[EM] Using gerrymandering to achive PR

Raph Frank raphfrk at gmail.com
Thu Sep 4 10:26:10 PDT 2008


On 9/4/08, Kristofer Munsterhjelm <km-elmet at broadpark.no> wrote:
>  By what law? Since I'm not American, I'm not familiar with the law, and
> thus I can't comment on whether this kind of indirect PR would be covered.

Warren covers it here
http://rangevoting.org/PropRep.html

I re-read what I said, and just to be clear, I meant that they can't
use PR for electing their Representatives for Congress.  They can
presumably use whatever means they want for the State legislatures.
In fact, perhaps, that might be a better (possible) first target.

>  The result could easily become a
> bipartisan gerrymander, where the two parties reach agreement on border
> divisions that keep their incumbents in office. Better would be to use
> Iowa's solution, or to support PR on a local scale with an aim of
> overturning the law once people get familiar with PR.

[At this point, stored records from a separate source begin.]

Simulation summary

Formula; Symmetry; System; Theory; Atomic volume [Å³/atom]
YScAl2N4; C2/m; -; PBEsol; 10.6
ordered Mg0.5Zn0.5O; Cmmm; pressure: 1.5 GPa; LDA; 11.9
ScAl2N3; I-4m2; at 10 GPa; r2SCAN; 11.1
Sc3La2P4As; Imm2; (010) biaxial strain, ε = +1.6%; PBEsol; 22.5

Computed values

## SiO2/GaN system (polar GaN orientations), model's only Ga atom bonded to three N in the GaN in a stack
PBEsol on HSE06 geometries results
remark: atoms' shifts narrowly missed their lab check; one small model of the interface
initial-state Ga 2p binding-energy shift (relative to the mean line inside the GaN): 0.74 eV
First-principles data

When TiGaO3 in R3c is calculated with LDA (VWN) (remark: doubtful: it includes the strain energy of another functional's geometry), the energy of mixing from Ga2O3 and Ti2O3 in the R-3c structure is 148.1 meV/atom.
We ran rMS-RPBEl on GaO6Ti3 in #146 (remark: doubtful: it includes the strain energy of another functional's geometry) and found that its energy of mixing from Ga2O3 and Ti2O3 in the R-3c structure is 41.92 meV/atom.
Calculated properties

We ran vdW-DF-cx on tetragonal Ag2BaF12 (space group P-4m2) and found that its theoretical band gap E_g is 0.40 eV.

When the (110) surface of MoP (space group I41md) (7.9 Å film) is calculated with DFT (LDA) (remark: doubtful: it includes the strain energy of another functional's geometry), the E_surf is 2.35 J/m2.

We ran DFT-r2SCAN on a (001)-oriented surface of tetragonal Ti2GeO6 (space group P4_2/mnm) (t_film = 8.8 Å) and found that its ionization energy is 6.70 eV.

We ran DFT-HSE06 on a (001)-oriented surface of monoclinic calcium diselenite (space group C2/c) (t_film = 8.0 Å) and found that its ionization energy is 7.24 eV.

When neutral Pb_i in orthorhombic ordered PbS0.75Se0.25 (space group Pmmm) (32-atom cell, chemical potentials of the pure elements) is calculated with DFT-HSE06 (remark: doubtful: it includes the strain energy of another functional's geometry), the formation enthalpy is 2.95 eV.

We ran DFT-PBEsol on the (100) surface of MgLaIrGe2 (space group I-4m2) (6.2 Å film) and found that its vacuum work function is 3.70 eV.

When Sb substituting for As in U3As4 (space group I-43d) (1 in 16) is calculated with PET-OMat-S (machine-learned potential), the substitutional energy is 1.07 eV.

When Ge_Sb (site 1 of 3) in monoclinic Al2In2PSb3 (space group Pm) (substituted fraction x = 1/12) is calculated with optB86b-vdW (remark: doubtful: it includes the strain energy of another functional's geometry), the substitutional energy is 0.28 eV.

We ran DFT-r2SCAN on monoclinic CuFrCl3 (space group C2/c) and found that its largest atomic spin magnetic moment is 0.582 μB.

We ran DFT-HSE06 on neutral Si_Ge (site 3 of 6) in orthorhombic ordered Sn0.0625Si0.4375Ge0.5 (space group Pmm2) (supercell size: 32 atoms) and found that its theoretical largest gap near E_F is 0.859 eV and its theoretical energy gap between occupied and unoccupied states is 0.859 eV.

We ran DFT-r2SCAN on the (100) surface of InGaSSe (space group Pmn21) (3.9 Å film) and found that its electron affinity is 4.37 eV.

When tetragonal ordered ScSe0.8S0.2 (space group I4/m) is calculated with WC (remark: doubtful: it includes the strain energy of another functional's geometry), the formation energy is -1.82 eV atom⁻¹.

We ran DFT-r2SCAN on a (100)-oriented surface of orthorhombic ordered InP0.25As0.75 (space group Pmn2_1) (t_film = 10.7 Å) and found that its theoretical direct gap E_g,dir is 1.075 eV.

When a (010)-oriented surface of monoclinic V2TaN (space group C2/m) (t_film = 6.5 Å) is calculated with TM, the theoretical band gap E_g is 0.00 eV.

We ran WC on orthorhombic W2NbCN2 (space group Amm2) (remark: doubtful: it includes the strain energy of another functional's geometry) and found that its formation energy is -0.69 eV atom⁻¹.

When a (11-20)-oriented surface of hexagonal SrLiP (space group P-6m2) (t_film = 10.6 Å) is calculated with TASK, the ionization energy is 2.70 eV.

Computed values

r²SCAN+rVV10 run on clean CoSi2(111) surface with Si–Co–Si trilayer termination, surface Si atom (bonded to 3 Co and 3 Si, and to C of the adsorbate; level with the adsorbate-free surface's top heavy atom) beside reacted GaEt3 (split into C4H10Ga (on Co and Si) and C2H5 (on Si)), coverage 0.91 per nm² (remark: other products may be lower) finished: shortest bond length Si-Co = 2.32 Å, longest bond length Si-Co = 2.34 Å, shortest bond length Si-Si = 2.59 Å, longest bond length Si-Si = 2.60 Å, bond length Si-C (to the adsorbate) = 1.91 Å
DFT results

Calculations on Cd substituting for Al in PdGa4Al (space group I4/mcm) (25% Cd) with rVV10 (remark: doubtful) yield a density of states within about 0.4 eV of the Fermi level of 0.332 states/eV per atom.
Calculations on Mg2Pd5Au5 (space group C2/m) with EAM (force field) yield a shear modulus (Hill average) of 29.41 GPa, a Young's modulus (Hill average) of 82.59 GPa, a Poisson's ratio (Hill average) of 0.404, a longitudinal speed of sound in a polycrystal of 3.735 km/s, a transverse speed of sound in a polycrystal of 1.497 km/s and an elastic Debye temperature of 198.3 K.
At the rSCAN level, ordered Cd₀.₇₅Zn₀.₂₅Te₀.₇₅S₀.₂₅ (space group Pmm2) (remark: doubtful: it includes the strain energy of another functional's geometry) shows an energy of mixing ΔE_mix (reference states: Cd₃ZnS₄ and Cd₃ZnTe₄, both in space group Pmm2) of 38.97 meV per atom.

* rock salt columbium carbide, [110], [001] shear strain component = +1.12%: HISS calculated bandgap 0.00 eV; vs experiment: unstrained NbC (Fm-3m): band gap 0 eV (a metal, no gap)
* Cs2WCl4I2 in I4/mmm: HISS+SOC (remark: doubtful) calculated bandgap 1.78 eV
* orthorhombic intermetallic TaNbCo6 in Pmm2: r²SCAN calculated bandgap 0.00 eV
* D022 niobium trialuminide, (110) plane strained biaxially by +2%: HSE06 calculated bandgap 0.00 eV; vs experiment: unstrained NbAl3 (phase not stated): band gap 0 eV (metallic, no gap)
* orthorhombic Al4Se4TeS in Pmm2, (100) plane strained biaxially by +3%: GW (G0W0@r2SCAN) calculated bandgap 3.78 eV
* rhombohedral gold tantalum selenide (Au2TaSe) in R-3m: HISS calculated bandgap 0.00 eV
* monoclinic stannous sulfide in P2_1/m, (010) plane strained biaxially by +1.5%: HSE06 calculated bandgap 0.81 eV; vs experiment: unstrained SnS (Pnma): band gap 1.08 eV (300 K, optical absorption)
* monoclinic hafnium aluminum fluoride (HfAl2F8) in C2/m, (010) plane strained biaxially by +1%: GLLB-SC calculated bandgap 4.91 eV
* trigonal intermetallic MgIr2Sn2 in P-3m1: HSE06 calculated bandgap 0.00 eV
* rhombohedral indium lead molybdenum oxide (In2PbMo2O8) in R-3m: HSE06 calculated bandgap 2.93 eV
* tetragonal NdOI in P4/nmm: HISS calculated bandgap 4.77 eV
* rhombohedral lithium yttrium titanium oxide (LiYTi2O6) in R3, +1% [11-20] uniaxial strain, lateral dimensions fixed: HSE06 calculated bandgap 4.83 eV
* tetragonal intermetallic Sr2PtIn3Ga4 in P-4m2: HISS calculated bandgap 0.00 eV
* tetragonal intermetallic FeRh2In in P4/mmm, 120° spiral spin structure: LDA calculated bandgap 0.00 eV
* CaMg2MnSe4 in Fmmm: MN15 calculated bandgap 4.03 eV
* tetragonal intermetallic TaAu in P4/mmm: HSE12s calculated bandgap 0.00 eV
* rhombohedral Al3Se3S in R-3m: r²SCAN calculated bandgap 0.00 eV
* α-magnesium pyrovanadate in P2_1/c, uniaxial strain ε = -1% along [010]: LDA calculated bandgap 3.16 eV
* monoclinic Mg2Ni10As3P in C2, (010) plane strained biaxially by +3%: HSEsol calculated bandgap 0.00 eV
* Al6GaP4As3 in R3m: HSE06 calculated bandgap 1.79 eV
* ZnAs2 in Pa-3: HSE06 calculated bandgap 0.00 eV; vs experiment: ZnAs2 (P21/c): band gap 0.92 eV
* tetragonal TiGeO4 in I-4, ε_biax = +1.5% in the (001) plane, all other strains zero: HSE06 calculated bandgap 6.26 eV
* monoclinic tricalcium divanadate in C2/m, uniaxial strain ε = -2.25% along [010]: GW (G0W0@r2SCAN) calculated bandgap 5.80 eV; vs experiment: unstrained Ca3V2O8 (R3c): optical gap 3.5 eV (fundamental absorption boundary, optical absorption)
* NiGaSi2O6 in R3, R3 order with 50% unlike pairs: HSE06 calculated bandgap 0.96 eV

Ti-Pt-Zn compound Ti3Pt2Zn in Pmma, Ti-site vanadium (next to 4 Pt, 4 Ti and 4 Zn), sublattice concentration 1/12 by DFT (PBEsol) (remark: doubtful) => cell spin magnetic moment 0.403 Bohr magnetons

Computed values

| crystal | symmetry | system | theory | result |
|---|---|---|---|---|
| Ni3Cu3S8 | R-3m | neutral interstitial Ni, 28-atom supercell, elemental reference states | PET-OMat-S (machine-learned potential) | formation energy -0.1 eV |
| Cd3Hg2SeTe4 | R3m | - | PET-OMAD-S (machine-learned potential) | K_0 42 GPa |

With GGA-PBEsol, we obtain for barium strontium arsenide (Ba₂SrAs₂) (space group #164) (-0.75% (0001) biaxial strain) an energy difference ΔE with respect to the unstrained lattice of 0.774 meV/atom and a mean in-plane stress (negative in compression) of -0.467 GPa.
Within PBE, Ti₅NbC₃N₃ [P3m1, #156] (-3% uniaxial strain along [1-100]) is found to have a lattice parameter a of 2.986 Å, a lattice parameter c of 15.13 Å, a crystal density of 5.729 g/cc, an average nearest-neighbor distance ⟨dNN⟩ of 2.117 Å, a d_min(Ti–first shell) of 2.098 Å and a longest Ti bond length in the first coordination shell of 2.168 Å.

Within PBE, a sheet of MoSeTe (+2% biaxial strain in its plane) is found to have a strain-induced change in total energy of 9.615 meV atom⁻¹ and an average in-plane stress (tensile positive) of 2.137 N/m.

Within r²SCAN, TaNb₂VC₂ [Cm, #8] is found to have a lattice parameter a of 11.04 Å, a b-axis length of 3.086 Å, a lattice parameter c of 5.288 Å, a crystal density of 9.202 g/cc, an average nearest-neighbor distance ⟨dNN⟩ of 2.120 Å and a lattice angle β of the conventional cell of 117.7 °.

Within PBE, InGaAlP₃ [Cm, #8] (Cm order with 57% unlike pairs) is found to have a ΔEf of -0.41 eV/atom.

Within MACE-MPA-0 (machine-learned potential), Fe₃Co₆GeSi₂ [P-3m1, #164] is found to have a B0 of 228 GPa.

Within PBEsol, Au₂PbSnTe₄ [I-4, #82] is found to have an average volume per atom of 35.1 Å³ per atom.

TiGeSi₂N₄O₂ [P1, #1] (+2% uniaxial strain along [010], other dimensions held) was studied in LDA (remark: doubtful), where its conduction-band effective mass equals 1.39 m_0.

ScYAl2O6 [P-3m1] was studied in optB88-vdW, where its computed lowest direct band-gap energy E_dir equals 4.215 eV.

ScTaNb₂Mn₂ [Imm2, #44] was studied in revPBE, where its computed bandgap equals 0.00 eV.

Within PBEsol, a sheet of In2TeSe is found to have a conduction-band effective mass of 0.41 m_0.

Within rev-vdW-DF2, AgCuSnBi [P3m1, #156] is found to have an average volume per atom of 23.4 Å³ per atom.

Ba₂ZrTiO₆ [Pmm2, #25] (+1% biaxial strain in the (010) plane, other dimensions held) was studied in RPBE, where its computed lowest direct band-gap energy E_dir equals 2.805 eV.

K2SrH2Br2 [P4/mmm] (on the lattice of K2CaH2Br2) was studied in r2SCAN+D3(BJ), where its average nearest-neighbor distance ⟨dNN⟩ equals 2.759 Å and its ⟨d⟩ from the Sr site to its 4 NNs equals 2.255 Å.

A sheet of Sb4S3Te3 was studied in HSEsol (remark: doubtful), where its IP equals 6.26 eV.

When InSb (F-43m) is measured, the shear modulus is 23 GPa (isotropic average). When InSb (zincblende, F-43m) is measured, the Young's modulus is 61.9 GPa (isotropic polycrystal average). wurtzite InSb [P63mc] was studied in PBE (remark: doubtful), where its polycrystalline shear modulus in the Voigt-Reuss-Hill approximation equals 17.94 GPa, its isotropic Young's modulus in the Voigt–Reuss–Hill (VRH) scheme equals 46.27 GPa, its single-crystal elastic constant C11 equals 61.99 GPa, its single-crystal elastic constant C12 equals 28.81 GPa, its single-crystal elastic constant C13 equals 18.28 GPa and its single-crystal elastic constant C33 equals 75.36 GPa.

Within r²SCAN, MnVFeO₄ [C2/c, #15] is found to have a maximum site-projected spin moment of 3.960 Bohr magnetons.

This is why I was suggesting that each party must run 2 candidates in
any district it is assigned.  I think voters would be willing to vote
out an incumbent if the system is abused.  The incumbent (if he
controls nomination) would need to appoint a candidate who he can
beat, but not one who is obviously a poor choice.

Maybe they could have an approval election in each district.  Ballot
access for the approval election would be easy.  The top 2 most
approved candidates then get ballot access for the main election.  Is
that legal?  Would they also have to add a 'hard' way to get access?